What is the best way to provide care to a stranger? Anna Chistyakova explores available options and possibilities to help a homeless person and finds herself overwhelmed, yet is not convinced what she should be doing as a giver

What is the best way to provide care to a stranger? Anna Chistyakova explores available options and possibilities to help a homeless person and finds herself overwhelmed, yet is not convinced what she should be doing as a giver.

Almost every day on my way to work I see a man with grey curly hair dressed in a white wrinkled shirt and red tweed pants. He always smiles and wishes me a good day. He also sells the “Big Issue” and I guess he is homeless.

As I have been passing by him every now and again, I started to wonder what would be the best thing I can do to help. My experience of philanthropy and charitable giving is limited to providing professional services pro bono, and donating blood, where I was part of the team. In this case, however, there is only me and the person in need, which makes it much more personal.

The easiest way to help him would be to buy a magazine. “Big issue” had a good idea of training people, and making the whole experience about earning rather than begging. I liked their motive to tackle social problems via business. But I am not sure if their business model actually still works.

If the Big Issue Foundation wanted to make people like me buy a magazine, I would assume they would make more of effort to differentiate their content from the content of those street newspapers that one can get for free. Why would I want to pay for a magazine that has nothing particularly interesting for me to read about? Moreover, all the Big Issue vendors do not themselves seem excited about their product, which does not inspire me either. So I didn’t like this option.

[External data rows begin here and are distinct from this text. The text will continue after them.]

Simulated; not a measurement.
{"formula": "Si", "space_group": "Fd-3m", "property": "a dopant's or impurity's charge states, levels and formation energy", "of": {"defect": "N on Si's site"}, "series": ["Guests on Si's site in Si (Fd-3m)", "N on Si's site in different crystals"], "results": {"r²SCAN": {"method": {"name": "r²SCAN supercell at one k-point, searched from several starting structures in PBEsol, corrected for its size, and set against HSE06's band edges, with the energies of the states that are stable or nearly so from a larger supercell of 128 atoms at four k-points", "program": "VASP 6.6.1 for the supercells and the alignment of the band edges, and our DFT code for the host's permittivities, gap in HSE06 and competing phases, with our own scripts for the search, the relaxations and the size correction", "known_error": "As it's run here, 16 levels of single donors were 0.12 eV from measured ones on average, or 39% of their mean depth. It gave no value for 4 more, which may be the harder ones. The tests of the method as it's run here weren't blind: the calculation, and our rules for which values count, were refined after results on those cases had been seen, though nothing was fitted to them. With earlier builds and no larger supercell, a blind test missed our pass mark on 20 donors, whose depths were 0.15 eV from measured ones on average (75% of the mean depth). Formation energies were checked only for 8 interstitial 3d metals in Si, and were 0.43 eV (16%) from measured ones on average, and mostly too low.", "formation_energies": "They are VASP's, all raised by 0.09 eV, which is our DFT code's difference from it on single points at a charge of 0, each with its own elements. That is because VASP's PAW files here are lighter."}, "values": {"host_band_gap_in_HSE06_eV": 1.14, "stable_charges": [0, -1], "further_charges_may_be_stable": true, "transition_levels": [{"charges": "0/-1", "above_valence_band_eV": 0.96, "below_conduction_band_eV": 0.18}], "formation_energy_with_fermi_level_at_valence_band_top_eV": {"0": 3.82, "-1": 4.78}, "formation_energy_with_fermi_level_in_mid_gap_eV": 3.82, "growth_for_these_energies": {"favours_the_defect": "most", "chemical_potentials_from_elements_at_0_K_eV": {"N": -2.23, "Si": 0.0}, "in_equilibrium_with": ["solid Si₃N₄ from the Materials Project"]}, "unpaired_electrons": {"0": 1, "-1": 0}}, "bader_charges": {"method": "Bader's partition of r²SCAN's density in our DFT code, on VASP's structures and spins, in units of e. They are usually much smaller than formal charges.", "doubt": "For this defect, or for many in silicon, our DFT code warned of the partition, or left some electrons in basins without a nucleus. So all these charges may be far off.", "by_the_cell's_charge": {"+1": {"guest": -2.08, "atom_that_it_replaces": 0.0, "nearest_neighbours": [{"element": "Si", "count": 4, "mean_charge": 0.44, "in_the_perfect_crystal": 0.0}]}, "0": {"guest": -2.21, "atom_that_it_replaces": 0.0, "nearest_neighbours": [{"element": "Si", "count": 3, "mean_charge": 0.73, "in_the_perfect_crystal": 0.0}]}, "−1": {"guest": -2.25, "atom_that_it_replaces": 0.0, "nearest_neighbours": [{"element": "Si", "count": 3, "mean_charge": 0.75, "in_the_perfect_crystal": 0.0}]}}}, "second_code": {"method": "Our DFT code repeated the stable states in r²SCAN as single points on VASP's structures and spins, with its own PAW files and its own energies of the elements. It then searched each for a lower electronic state, with the spin free and the atoms held. The structures, the band edges, any change in a larger supercell and any hydrogen-like estimate are taken from the first calculation, so those aren't checked.", "levels_above_valence_band": {"(0/−1)": {"VASP_eV": 0.96, "dft_eV": 0.95, "difference_as_percent_of_the_gap": -0.8}}, "formation_energy_from_the_elements_in_mid_gap": {"VASP_eV": 1.49, "dft_eV": 1.58, "difference_as_percent": 6.2}, "search_by_charge": {"+1": "It found no state more than 0.05 eV lower.", "0": "It found no state more than 0.05 eV lower.", "−1": "It found no state more than 0.05 eV lower."}}, "g0w0": {"method": "Our DFT code ran G₀W₀ from r²SCAN, without spin–orbit coupling, on the host's own cell, with a k-mesh of 5×5×5, and on the defect's closed shells, with the supercell's 54 sites and one k-point. A closed shell's quasiparticle gives the level with the atoms held, and our own code corrects that for the cell's size, taking its charge as a point. VASP's energy of the relaxation that follows is added where an 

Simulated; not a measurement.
{"formula": "Mg3HgSe4", "space_group": "Pmn2_1", "property": "point defect", "of": {"defect": "Mg on Hg's site"}, "method": {"name": "r²SCAN+rVV10 supercell at one k-point, searched from several starting structures in PBEsol, corrected for its size, and set against HSE06's band edges", "program": "VASP 6.6.1, with our DFT code for the band edges and the permittivity, and pydefect 0.10.1 for the correction", "known_error": "This sort of defect wasn't checked systematically, but donors' levels deeper than 0.1 eV were 0.4 eV from measured ones on average, and anion vacancies' 0.6 eV; formation energies were 0.5 eV off for Schottky and Frenkel pairs, nearly all in halides, and a like calculation of neutral oxygen vacancies was 0.8 eV off."}, "notes": ["Charges from +2 to −2 were calculated, in a supercell of 48 atoms whose images lie 10.1 Å apart. There, at one mean-value k-point, away from Γ, VASP relaxed 13 defect structures with PBEsol, and then, with r²SCAN+rVV10, the best at each charge that the defect held. A relaxation stops, often at its first step in the second functional, once it is predicted to gain under 4 meV more in the first or 8 meV in the second, and that gain is counted. One that runs out of steps may have up to 50 meV left. The size correction (after Kumagai and Oba) uses a static permittivity of 8.5 to 9.2 by axis.", "An electron that might trap itself beside it wasn't sought. Only the nearest neighbours are listed, so longer bonds may be left out.", "The remaining notes are on the crystal's structure and ground state.", "The gap in r²SCAN+rVV10 is typically 20 to 30% too narrow, by our tests."], "caution": "Some of these results are doubtful; see the notes after them.", "structure": {"cell": {"a": 8.466, "b": 7.33, "c": 6.896}, "sites": [["Mg", "2a", 0, 0.1674, 0], ["Mg", "4b", 0.2496, 0.3337, 0.4996], ["Hg", "2a", 0, 0.833, 0.5028], ["Se", "2a", 0, 0.1767, 0.372], ["Se", "2a", 0, 0.8342, 0.8905], ["Se", "4b", 0.2425, 0.3378, 0.8718]], "relaxed_in": "r²SCAN+rVV10", "starting_structure": "a calculated one from the Alexandria database"}, "values": {"stable_charges": null, "transition_levels": null, "formation_energy_with_fermi_level_at_valence_band_top_eV": null, "formation_energy_with_fermi_level_in_mid_gap_eV": null}, "ground_state": {"method": "r²SCAN+rVV10", "program": "our DFT code", "energy_above_hull_meV_per_atom": 30, "magnetic_order": "none"}, "notes_on_the_results": {"notes": ["The band edges are HSE06's, by our DFT code, 2.6 eV apart. Aligned by the mean electrostatic potential, HSE06's valence-band top lies 0.31 eV below r²SCAN+rVV10's, and its conduction-band bottom 0.17 eV above r²SCAN+rVV10's, whose gap is 2.09 eV with the supercell's settings. These values leave out spin–orbit coupling, which narrows the ground state's gap by 0.10 eV. Unless it is said below, a deep level stays put while those edges move, so its depth changes by that edge's shift.", "The defect's levels aren't settled, since at a charge of +2 the whole cell rearranged. Started from the same rearrangement, the perfect supercell gains nothing that matters in PBEsol, so the rearrangement is the defect's own, and reaches too far for this cell.", "The study goes on without counting those runs of the defect, so none of the numbers below is settled. That leaves no calculated state at a charge of +2, though one there may be stable. It may lie far lower, so any formation energy below may be far too high, and any charge beyond those that were calculated is a guess. The states that are counted give no level in the gap.", "At a charge of 0, it has 4 Se at 2.60 Å, where Hg had 4 Se at 2.67 Å.", "Formation energy, not settled: −0.10 eV with the Fermi level in mid-gap (−0.10 eV at the valence-band top and −0.10 eV at the conduction-band bottom), under the conditions of growth that favour the defect most, with chemical potentials, counted from the elements at 0 K, of −2.44 eV for Mg and 0.00 eV for Hg, in equilibrium with solid HgSe from the Materials Project and solid MgSe from the Materials Project. Where the energy is below zero, the defect would form until it had moved the Fermi level. These energies put the crystal 30 meV per atom above its competing phases of other formulas, which is within the functional's error, so it is taken as level with them, which narrows the chemical potentials' range or fixes them.", "At a charge of +2 at least one starting structure didn't settle, or rearranged the whole cell, and is left out. Not every starting structure settled in the search for a distortion that traps a hole at a charge of 0, so a lower state at a charge of +1 may have been missed.", "These further numbers aren't settled. A state at a charge of +2 isn't counted, since the whole cell rearranged. If it is counted, then by r²SCAN+rVV10's own states, at +2 and 0, the uncounted state at a charge of +2 misses being stable by 0.69 eV."]}, "run_times": {"this_property": ["Our DFT code, r²SCAN single point, 2 runs (16 atoms): 12 s (24 k-points) and 42 s (96 k-points) on 4 vCPUs (AMD EPYC).", "Our DFT code, r²SCAN single point with band energies (16 atoms, 24 k-points, bands at 54 k-points): 20 s on 16 vCPUs (AMD EPYC).", "Our DFT code, r²SCAN single point with band energies, 2 runs (16 atoms): 24 s (24 k-points, bands at 9 k-points) and 34 s (54 k-points, bands at 4 k-points) on 4 vCPUs (AMD EPYC).", "Our DFT code, HSE06 single point with band energies (16 atoms, 36 k-points, bands at 1 k-point): 3.1 min on 16 vCPUs (AMD EPYC).", "Our DFT code, r²SCAN DFPT Γ-point phonons, permittivity and Born charges with their ground state (16 atoms, 36 k-points, further k-points of its own for the field's response): 2.1 min on 16 vCPUs (AMD EPYC).", "pydefect, finite-size charge corrections, 15 runs: 2 to 4 s each on 4 vCPUs (AMD EPYC), summing to 45 s.", "Its runs, timed or not, include those on the perfect crystal, and any on an element, but not those behind its hull of competing phases."]}}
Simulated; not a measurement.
{"series": "Wet etching by HF₂⁻, with 3 further water molecules: Si–H, with F or GeH₃ on the centre", "what_changes": "the number of GeH₃ groups on the centre", "about": "These values are gathered from the members' own records, and the series may have further members that aren't given here. A pair of members is compared in the methods that have both. The methods disagree on it if two put it in opposite orders, each by more than any stated margin, and it's otherwise too close to tell if one is within that margin. Signs are counted likewise. A percentage is null where the mean size is within the margin. Agreement between methods doesn't show that they're right.", "quantities": [{"quantity": "the free-energy barrier at 25 °C, in kJ/mol, as the largest rise from the separate reactants, their complex or an intermediate", "methods_and_checks": ["Each cluster is a free molecule, whose name gives the bond that breaks after a dash, or as atoms 1 and 2 of its SMILES, and one step's rate isn't a film's etch rate. The functionals' values are def2-TZVPD single points by PySCF 2.15.1, in SMD water unless another continuum is named, on B3LYP-D4's structures, which a learned potential proposed, and with B3LYP-D4's vibrations. Any CCSD(T) is Psi4 1.11's DLPNO, with MP2's correction to the basis limit and ωB97M-V's solvation. The separate reactants are the cluster alone, and the etchant with its waters, each at 1 mol/L but for water, which is pure. These calculations missed their check against measurements. ωB97M-V's barriers are 14 kJ/mol (18%) off on average for molecules in water, and order 50 of 53 clearly different pairs rightly, but its differences are about as far off as the measured ones are large. Against films' etch rates it's 29 kJ/mol (31%) off for Si, Ge and their compounds, and 41 (51%) too low for metals' oxides. It orders only 25 of 35 clear pairs of films rightly, and wrongly makes nitride faster than silica in dilute HF, and Ge slower than Si in H₂O₂."], "members": [{"member": "SiF₃–H", "note": "Associative. Its record lists a doubt.", "ωB97M-V": 29.6, "PBE0-D3(BJ)": 32.4, "r²SCAN-D4": 26.4, "LC-ωPBE-D3(BJ)": 32.9, "CCSD(T)": 32.0, "ωB97M-V in C-PCM": 35.4}, {"member": "Si(GeH₃)F₂–H", "note": "Associative.", "ωB97M-V": 28.7, "PBE0-D3(BJ)": 30.6, "r²SCAN-D4": 25.4, "LC-ωPBE-D3(BJ)": 37.3, "ωB97M-V in C-PCM": 28.9}, {"member": "Si(GeH₃)₂F–H", "note": "Associative. Its record lists a doubt.", "ωB97M-V": 58.9, "PBE0-D3(BJ)": 62.6, "r²SCAN-D4": 43.1, "LC-ωPBE-D3(BJ)": 75.3, "ωB97M-V in C-PCM": 56.9}, {"member": "Si(GeH₃)₃–H", "note": "Associative.", "ωB97M-V": 89.8, "PBE0-D3(BJ)": 93.7, "r²SCAN-D4": 80.1, "LC-ωPBE-D3(BJ)": 97.1, "ωB97M-V in C-PCM": 93.4}], "agreement": {"margin": 4.0, "all methods": {"on_each_member's_sign": {"agree": 4, "disagree": 0}, "on_each_pair's_order": {"agree": 5, "disagree": 1}}, "PBE0-D3(BJ) against ωB97M-V": {"on_each_member's_sign": {"agree": 4, "disagree": 0}, "on_each_pair's_order": {"agree": 5, "disagree": 0, "too_close_to_tell": 1}, "mean_difference": 3.08, "mean_absolute_difference_as_percent_of_the_mean_size": 5.9, "mean_absolute_difference_in_changes_between_members_as_percent_of_their_mean_size": 3.2}, "r²SCAN-D4 against ωB97M-V": {"on_each_member's_sign": {"agree": 4, "disagree": 0}, "on_each_pair's_order": {"agree": 5, "disagree": 0, "too_close_to_tell": 1}, "mean_difference": -8.0, "mean_absolute_difference_as_percent_of_the_mean_size": 15.5, "mean_absolute_difference_in_changes_between_members_as_percent_of_their_mean_size": 20.8}, "LC-ωPBE-D3(BJ) against ωB97M-V": {"on_each_member's_sign": {"agree": 4, "disagree": 0}, "on_each_pair's_order": {"agree": 5, "disagree": 0, "too_close_to_tell": 1}, "mean_difference": 8.9, "mean_absolute_difference_as_percent_of_the_mean_size": 17.2, "mean_absolute_difference_in_changes_between_members_as_percent_of_their_mean_size": 19.1}, "ωB97M-V in C-PCM against ωB97M-V": {"on_each_member's_sign": {"agree": 4, "disagree": 0}, "on_each_pair's_order": {"agree": 5, "disagree": 0, "too_close_to_tell": 1}, "mean_difference": 1.9, "mean_absolute_difference_as_percent_of_the_mean_size": 5.6, "mean_absolute_difference_in_changes_between_members_as_percent_of_their_mean_size": 12.6}}}, {"quantity": "the path's highest free energy above the separate reactants at 25 °C, in kJ/mol", "methods_and_checks": ["Each cluster is a free molecule, whose name gives the bond that breaks after a dash, or as atoms 1 and 2 of its SMILES, and one step's rate isn't a film's etch rate. The functionals' values are def2-TZVPD single points by PySCF 2.15.1, in SMD water unless another continuum is named, on B3LYP-D4's structures, which a learned potential proposed, and with B3LYP-D4's vibrations. Any CCSD(T) is Psi4 1.11's DLPNO, with MP2's correction to the basis limit and ωB97M-V's solvation. The separate reactants are the cluster alone, and the etchant with its waters, each at 1 mol/L but for water, which is pure. These calculations missed their check against measurements. ωB97M-V's barriers are 14 kJ/mol (18%) off on average for molecules in water, and order 50 of 53 clearly different pairs rightly, but its differences are about as far off as the measured ones are large. Against films' etch rates it's 29 kJ/mol (31%) off for Si, Ge and their compounds, and 41 (51%) too low for metals' oxides. It orders only 25 of 35 clear pairs of films rightly, and wrongly makes nitride faster than silica in dilute HF, and Ge slower than Si in H₂O₂."], "members": [{"member": "SiF₃–H", "ωB97M-V": 29.6, "PBE0-D3(BJ)": 32.4, "r²SCAN-D4": 26.4, "LC-ωPBE-D3(BJ)": 32.9, "CCSD(T)": 32.0, "ωB97M-V in C-PCM": 35.4}, {"member": "Si(GeH₃)F₂–H", "ωB97M-V": 26.1, "PBE0-D3(BJ)": 30.6, "r²SCAN-D4": 25.4, "LC-ωPBE-D3(BJ)": 37.3, "ωB97M-V in C-PCM": 28.1}, {"member": "Si(GeH₃)₂F–H", "ωB97M-V": 58.9, "PBE0-D3(BJ)": 62.6, "r²SCAN-D4": 43.1, "LC-ωPBE-D3(BJ)": 75.3, "ωB97M-V in C-PCM": 56.9}, {"member": "Si(GeH₃)₃–H", "ωB97M-V": 89.8, "PBE0-D3(BJ)": 93.7, "r²SCAN-D4": 80.1, "LC-ωPBE-D3(BJ)": 97.1, "ωB97M-V in C-PCM": 93.4}], "agreement": {"margin": 4.0, "all methods": {"on_each_member's_sign": {"agree": 4, "disagree": 0}, "on_each_pair's_order": {"agree": 5, "disagree": 1}}, "PBE0-D3(BJ) against ωB97M-V": {"on_each_member's_sign": {"agree": 4, "disagree": 0}, "on_each_pair's_order": {"agree": 5, "disagree": 0, "too_close_to_tell": 1}, "mean_difference": 3.73, "mean_absolute_difference_as_percent_of_the_mean_size": 7.3, "mean_absolute_difference_in_changes_between_members_as_percent_of_their_mean_size": 2.4}, "r²SCAN-D4 against ωB97M-V": {"on_each_member's_sign": {"agree": 4, "disagree": 0}, "on_each_pair's_order": {"agree": 5, "disagree": 0, "too_close_to_tell": 1}, "mean_difference": -7.35, "mean_absolute_difference_as_percent_of_the_mean_size": 14.4, "mean_absolute_difference_in_changes_between_members_as_percent_of_their_mean_size": 23.5}, "LC-ωPBE-D3(BJ) against ωB97M-V": {"on_each_member's_sign": {"agree": 4, "disagree": 0}, "on_each_pair's_order": {"agree": 5, "disagree": 0, "too_close_to_tell": 1}, "mean_difference": 9.55, "mean_absolute_difference_as_percent_of_the_mean_size": 18.7, "mean_absolute_difference_in_changes_between_members_as_percent_of_their_mean_size": 19.6}, "ωB97M-V in C-PCM against ωB97M-V": {"on_each_member's_sign": {"agree": 4, "disagree": 0}, "on_each_pair's_order": {"agree": 5, "disagree": 0, "too_close_to_tell": 1}, "mean_difference": 2.35, "mean_absolute_difference_as_percent_of_the_mean_size": 6.6, "mean_absolute_difference_in_changes_between_members_as_percent_of_their_mean_size": 11.3}}}]}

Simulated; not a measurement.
{"formula": "SmRhO3", "space_group": "Pnma", "property": "refractive index and optical absorption", "method": {"name": "r²SCAN by independent particles, moved to HSE06's gap, without excitons, local fields, phonons or spin–orbit coupling", "program": "our DFT code"}, "notes": ["The onsets share the error of HSE06's gap. In our tests on 13 compounds of Ru, Rh or Os without moments, to which it gave under 2.3 eV, HSE06's gap was always wider than the measured one, by 0.35 eV on average.", "The remaining notes are on the crystal's structure and ground state.", "Sm is calculated as trivalent, with its 4f electrons held in the core, so their moment and levels are left out. Its PAW file is pslibrary's, regenerated with an added f projector that was set by agreement with VASP.", "Sm's empty 4f level may really lie below the conduction band, and narrow the gap."], "caution": "Some of these results are doubtful; see the notes after them.", "structure": {"cell": {"a": 5.814, "b": 7.701, "c": 5.298}, "sites": [["Sm", "4c", 0.0806, 0.25, 0.4723], ["Rh", "4a", 0, 0, 0], ["O", "4c", 0.4599, 0.25, 0.6184], ["O", "8d", 0.1938, 0.5557, 0.6813]], "relaxed_in": "r²SCAN", "starting_structure": "a measured one from the Crystallography Open Database"}, "values": {"refractive_index_at_long_wavelengths": 2.62, "electronic_permittivity": 6.89, "refractive_index_at_589_nm": 2.88, "refractive_index_at_589_nm_by_polarisation": {"along a": 2.97, "along b": 2.79, "along c": 2.87}, "birefringence_at_long_wavelengths": 0.128, "birefringence_at_589_nm": 0.189, "abbe_number": null, "onset_of_direct_absorption_at_1_per_μm_eV": 2.66, "onset_above_band_gap_eV": 0.26, "onset_of_direct_absorption_at_10_per_μm_eV": 2.94, "direct_absorption_at_589_nm_per_μm": 0, "efficiency_of_an_ideal_solar_cell_0.5_μm_thick_by_direct_absorption_percent": 9.2}, "ground_state": {"method": "r²SCAN", "program": "our DFT code", "energy_above_hull_meV_per_atom": 0, "magnetic_order_without_4f_moments": "none"}, "notes_on_the_results": {"notes": ["The shift to HSE06's gap, of 1.39 eV, is probably set by d or f levels. It would then be false for the other transitions, and this spectrum far from the real one.", "Every transition is moved up by 1.39 eV, which makes the least direct gap 2.40 eV, as in HSE06. That is also its band gap.", "The transition across r²SCAN's least direct gap, at Γ, is forbidden or nearly so: its Kane energy 2|p|²/m is under 0.01 eV. No transition at that point up to 3.0 eV higher has a mean Kane energy of 1 eV.", "Some polarisation reaches 1 per μm at 2.62 eV, and at 2.72 eV all of them do, a spread of 0.10 eV. By axis, it is first reached at 2.62 eV along a, 2.72 eV along b and 2.66 eV along c.", "Up to 9 eV, the mean ε₂, smoothed, has peaks of 11 at 3.5 eV and 6.0 at 7.3 eV.", "The mean index rises by 0.3160 from 656 to 486 nm, for an Abbe number of 5.9, which doesn't count, since the crystal absorbs at or near those wavelengths.", "Sunlight (AM1.5G) offers 7.5 mA/cm² above the band gap of 2.40 eV, of which a film 500 nm thick on a mirror, with no reflection at its front, absorbs 4.8. With only the radiative loss of a perfect absorber with that gap, a film's efficiency would be 9.2%. That is as uncertain as the absorption near the edge.", "The shift exceeds the gap that it corrects, so the strength of the absorption near the edge is uncertain. The 4f electrons of Sm are held in the core, so every transition from or to them is missing, and the real crystal can absorb light below these onsets.", "The remaining notes are on the crystal's structure and ground state.", "In our tests on compounds of Rh, Ir, Pd, Pt or Au with oxygen or a halogen, so narrow a gap in r²SCAN was typically 45 to 65% narrower than HSE06's, which may itself be too wide."], "on_the_method": {"known_error": "In our test on pyrite, in which so large a shift was set by d levels, this method put the edge of absorption over 1 eV too high."}}, "run_times": {"this_property": ["Our DFT code, HSE06 single point with band energies (20 atoms, 64 k-points, bands at 1 k-point): 2.6 min on 16 vCPUs (AMD EPYC).", "Our DFT code, r²SCAN single point with independent-particle optics, 2 runs (20 atoms, 72 k-points): 28 s (1 k-point for the optics, 66 empty bands) and 9.1 min (95 empty bands) on 4 vCPUs (AMD EPYC).", "Together these used 81 vCPU-minutes."]}}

I could just give him money without taking the newspaper. But campaigns like “Killing with kindness” invite me to think about giving money to an individual as rather a negative thing to do. They suggest I donate to a homelessness charity instead, to ensure that this money is spent on long-term benefit for these people and not on drugs and alcohol.

I immediately imagined passing by this man saying, “I care about you and want to help. That is why I’ll give this £5 to a homeless charity instead, because they know better what to do with it and will guarantee you don’t spend it on something stupid”.  Apart from the likely abuse I would receive for being so patronising it also certainly will be of no help to the homeless man at all.

Who am I to judge their choices in life and treat them by my or charity’s standards instead of theirs? Wouldn’t it be more caring of me to give him the £5 and make him happier, even if he spends on alcohol? After all he has no admin costs, no fundraising costs and every penny goes direct to the beneficiary. Donating to a homelessness charity doesn’t feel great as an option.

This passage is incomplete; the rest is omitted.